Directions =
From the forum discussion of silver market volatility, list the three things named in the parentheses directly after the words "HKMEx has nothing to do with it".

====== Selected excerpt ======

Market Harmony wrote:InfleXion wrote:Agreed, but the volatility is telling us something else too. The market is conflicted. The more volatile it gets the more easily it will break to new highs. If it breaks to new lows the physical inventory will get that much tighter anyway. With the HKMEx being shutdown completely yesterday and the CME halting trading 4 times also yesterday it is apparent that the electronic markets have their hands full and I would bet they are experiencing major delivery issues at $20 silver. The HKMEx had to cash out all its customers, no delivery. Essentially they pulled an MF Global, but it's not hitting the wire as that big of a deal since there wasn't any (known) scandal involved.
My (limited) understanding of the volatility is that it is representative of a product trading in too small of a market. A trade of tons of silver theoretically should be absorbed by an open bid/ask system with little change of price. But, what we are seeing is that a large block of trades (buys or sells) can move the PM markets with relative ease. That, to me, is an indication that there is too little open interest, and therefore leads to opportunistic exploitation of a paper market where bids/asks at price points is open for attack. This works in bull markets and bear markets... just as long as there is a way to offload the trade, whether directly or indirectly. A speculator has incentive to seek a trade that will profit from a larger trade that quickly eats away at the open bids or asks.
With the leverage of 15:1, the extra availability of COMEX paper is supposed to help to alleviate the wide swings in price by bringing more participants to the market. If there was a 1:1 (zero leverage) market, then any large trade would not be absorbed quickly enough, and volatility would swing wildly in one direction or the other. The open bid/ask system would have to fill those orders at the limit up or down price of the entity making the trade until that block of contracts is moved. The addition of leverage should increase the number or scope of market participants; the bid/ask system will grow in size; The larger market should then greatly influence price stability because it would take larger and larger trade sizes to wipe out a bid/ask book and create the wild price swing.
But this stability is not what we see, so that makes me think that the volatility simply represents too small of a market. If the market was full of eager participants with access to highly leverage product, then I suspect that a trade of tons of silver wouldn't even show up on a chart.
HKMEx closed because it was unprofitable because there were too few trades
Too many suppositions and incorrect assertions here. This isn't personal but you speak as if your assertions are facts and many are categorically false. For one, CME Group's (COMEX) silver open interest as of Fridays settlement was about 147,000 contracts. that is a very healthy level compared to the past averages- see
http://www.cmegroup.com/trading/metals/ ... ptions.pdfHKMEx has nothing to do with it (nor MF Global, nor silver plated clads, nor tungsten filled bars) so let's not mix the closing of one exchange to be anecdotal evidence for another. It's not even close to apples and oranges with that parallel. Some small time coin shop can close because of lack of revenue and that doesn't mean APMEX and Tulving are somehow in the same circumstance.
You bet delivery issues. I bet not...not at these liquidation levels where supply is flooding in.

====== Information supplied ======

Computed values

At the r2SCAN+rVV10 level, 4Ha-niobium diselenide shows an E_exfol of 22.5 meV Å⁻² and an exfoliation energy per unit area without the van der Waals term of 4.68 meV Å⁻².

HISS run on substitutional N at the O site in amorphous InGaZnO4, at an O site originally bonded to Ga at 1.89 Å, Zn at 2.02 Å, In at 2.18 Å (remark: a learned potential made the glass; not checked against measurements, and a related check on crystals missed; one site in one model) finished: energy change on filling the oxygen vacancy from ½N2 (charge 0 before and -1 after, Fermi level at the conduction band edge, negative if favourable) = -1.22 eV, energy change on filling the oxygen vacancy from ½N2 (charge +2 before and -1 after, Fermi level at the conduction band edge, negative if favourable) = -1.64 eV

======

Your response =
- MF Global
- silver plated clads
- tungsten filled bars